Oil prices extended losses in the afternoon, with Brent crude falling back below $100 a barrel after data showed China imported less crude oil last month, while Norway's government ordered an end to an oil workers' strike that had threatened production.
European stock markets, however, rose after euro zone finance ministers agreed to release the first 30 billion euros of bailout funds for Spain's troubled lenders by the end of July.
Separately, Germany's top court began a hearing on whether the euro zone's fund, known as the European Stability Mechanism, and planned changes to the region's budget rules are compatible with German law.

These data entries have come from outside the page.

ML-r2SCAN+rVV10 with HSE06 band edges predicts that the CaBr₂(110)/BaSnO₃(110) heterointerface has a valence band discontinuity ΔE_v (positive if higher in CaBr₂) of 0.62 eV.
ML-r2SCAN+rVV10 with HSE06 band edges gives the NaRhO₂(0001)/CaBr₂(010) heterointerface a valence band discontinuity ΔE_v (positive if higher in NaRhO₂) of 4.12 eV.
ML-r2SCAN+rVV10 with HSE06 band edges predicts that R-3m KNdS2(10-14) on Pm-3m BaSnO3(100) (remark: 4f levels left out) has a valence band discontinuity ΔE_v (positive if higher in KNdS₂) of 1.69 eV.
ML-r2SCAN+rVV10 with HSE06 band edges predicts that P42/mnm ZnF2(101) on Pnnm FeAs2(010) has a valence band discontinuity ΔE_v (positive if higher in ZnF₂) of -3.70 eV.
ML-r2SCAN+rVV10 with HSE06 band edges gives the ScNiSb(100)/YCuS₂(100) heterointerface a valence band discontinuity ΔE_v (positive if higher in ScNiSb) of 1.82 eV.
ML-r2SCAN+rVV10 with HSE06 band edges predicts that Pbca HfO2(010) on Pmn21 Cu2ZnSiS4(010) has a valence band discontinuity ΔE_v (positive if higher in HfO₂) of -2.79 eV.
ML-r2SCAN+rVV10 with HSE06 band edges gives the CuBS₂(103)/cubic GeTe(110) heterointerface a valence band discontinuity ΔE_v (positive if higher in CuBS₂) of -1.14 eV.
ML-r2SCAN+rVV10 with HSE06 band edges predicts that Fm-3m HfO2(111) on Fm-3m Cs2TeCl6(100) has a valence band discontinuity ΔE_v (positive if higher in HfO₂) of -1.23 eV.
ML-r2SCAN+rVV10 with HSE06 band edges gives F-43m ZnS(100) on P63/mmc WSe2(0001) a valence band discontinuity ΔE_v (positive if higher in ZnS) of -0.41 eV.
ML-r2SCAN+rVV10 with HSE06 band edges predicts that P-3m1 Mg3Sb2(0001) on P42/mnm TiO2(110) has a valence band discontinuity ΔE_v (positive if higher in Mg₃Sb₂) of 3.21 eV.
ML-r2SCAN+rVV10 with HSE06 band edges predicts that Pbcm PbO(100) on Pnma SrCaSn(100), fit 2 has a valence band discontinuity ΔE_v (positive if higher in PbO) of -2.82 eV.
ML-r2SCAN+rVV10 with HSE06 band edges gives the CrN(100)/Cu₂HgSiTe₄(001) heterointerface a valence band discontinuity ΔE_v (positive if higher in CrN) of -0.45 eV.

Estimates, from a fitted model

# ML-estimated band gap [eV]; ML-estimated hardness [gigapascals]; ML-estimated thermal expansion coefficient [10⁻⁶/K]; ML-estimated shear modulus μ [gigapascals]
Al2Cd2In2HgTe9 | 1.51 1.63 8.7 16.1
RbIn(SnTe3)2 | 1.09 1.21 18.7 9.3
Mg0.943Ga0.057S | 4.98 2.56 16.6 49.7
LiAg3TiSe4 | 1.71 1.68 12.8 11.7
LiTa3(TeO6)2 | 4.11 6.4 8.8 47.6
R-3m AgSc0.25Al0.75O2 | 3.28 8.4 7.1 62
CsSmSnSe4 | 1.97 1.65 17.9 11.7
C2/m KAg3S2 | 1.29 0.52 26.9 14.3
Cs2GeBr3.07Cl2.93 | 2.78 0.92 40.7 5.9
Sr3Br0.0736N0.8464O0.06Sb | 1.19 3.36 13.7 37.2
Cs2Al3AgSe6 | 2.85 1.52 20.8 9.8
Cd2Bi0.96Sb0.04VO6 | 2.74 3.98 9.8 31.2
BaTe0.8O0.2 | 2.80 1.56 16.1 16.8
K4H2BS3 | 3.76 1.11 30.6 9.2
PrInS3 | 1.59 2.60 13.1 31.2
P4/nmm FeTe0.368Se0.552 | 0.64 2.04 16.4 19.2
ZnRh2Se4 | 1.01 3.96 9.3 35.2
Ba3Cu6Ge8O25 | 2.78 5.4 7.1 31.7
Zn0.16Hg0.84Se | 0.45 0.53 5.1 16.2
GeGa2Ag2Se6 | 1.96 2.77 9.0 18.5
NaZnB2ClO4 | 5.70 3.87 15.1 22.6
SrTi0.3Sn0.7O3 | 3.81 9.4 8.9 92
R-3m EuH0.02OF0.98 | 3.50 6.5 12.0 54
Sn0.23Ca0.77Se | 1.82 2.18 16.8 31.3
P63mc Mg0.98Mn0.02S | 4.84 2.00 11.3 35.8
Ge0.0997Sn0.8973Se | 0.84 0.83 16.3 17.4
Na2SrGeTe4 | 1.37 1.24 25.8 10.2
InP0.49Sb0.51 | 0.57 3.61 5.3 27.1
Pb2SP2O11 | 4.67 2.69 15.6 26.0
Fm-3m Cs0.6Tl2.4CeBr6 | 2.70 0.58 26.4 7.7
Co0.8Cu0.2As3 | 0.32 8.1 9.6 77
In1.9Fe0.1O3 | 3.13 8.4 8.8 63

German Finance Minister Wolfgang Schaeuble told the court that any significant delay in approving the measures could fuel financial market turbulence. Spanish and Italian government bond yields eased, while European stocks ended up nearly 1 per cent.
Approval would pave the way for funds to be used more flexibly to ease the European debt crisis. But a delay of more than a few weeks would slow an already protracted process of implementation of the bailout fund, and possibly pressure the euro and equities.
"It's almost like we're drilling for oil - we're going down slowly in the euro," said Matthew Lifson, senior trader and market analyst at Cambridge Mercantile Group in Princeton, New Jersey. "There's no backbone to the euro at the moment. The market is just plodding it lower."
The common currency fell as low as $1.2233, its lowest since July 1, 2010. It last traded at $1.2253, down 0.5 per cent. The euro fell to 97.20 yen and last traded down 0.7 per cent at 97.31, according to Reuters data.
Euro zone ministers decided to grant Spain an extra year, until 2014, to reach its deficit-reduction target. But they made no apparent progress on how the bloc's new rescue fund, the ESM, will be used to help lower Madrid's elevated borrowing costs.
"There are certainly positive things out of Europe in terms of what they're trying to do post-European summit, but they're small steps and I feel that there is no unified plan in place yet," Lifson said.
China, the world's second-largest economy, curtailed imports in June in further evidence that Europe's three-year-long debt crisis is dragging down economic activity around the world.
Annual import growth was 6.3 per cent in June, far short of the 12.7 per cent forecast by economists, and the 12.7 per cent achieved in May.
Brent crude oil fell $2.37 to $97.94 a barrel, while US crude settled at $83.91 a barrel, down $2.08.
The profit warnings from US companies compounded worries the sluggish world economy is taking its toll on earnings, and stocks accelerated declines in the afternoon after trading modestly lower for most of the day.
The Dow Jones industrial average fell 83.17 points, or 0.65 per cent, to 12,653.12. The Standard & Poor's 500 Index dropped 10.99 points, or 0.81 per cent, to 1,341.47. The Nasdaq Composite Index lost 29.44 points, or 1.00 per cent, to 2,902.33.
"It seems like the first signs indicate that earnings are going to be mediocre, and so there's not a whole lot to rely on in terms of propping up the market," said Bryant Evans, investment advisor and portfolio manager at Cozad Asset Management, in Champaign, Illinois.
Advanced Micro Devices tumbled 11.2 per cent to $4.99 after the chipmaker slashed its outlook for second-quarter revenue. Applied Materials Inc lost 2.7 per cent to $10.71 after it said it expects to miss its full-year estimates.
Engine maker Cummins contributed to the market's slide in the afternoon after it cut its full-year sales forecast. Cummins shares ended down 8.9 per cent at $86.91.
European shares rose in choppy light trade. The FTSE Eurofirst 300 index closed up 0.9 per cent at 1,039.12. The MSCI world equity index fell 1.2 per cent.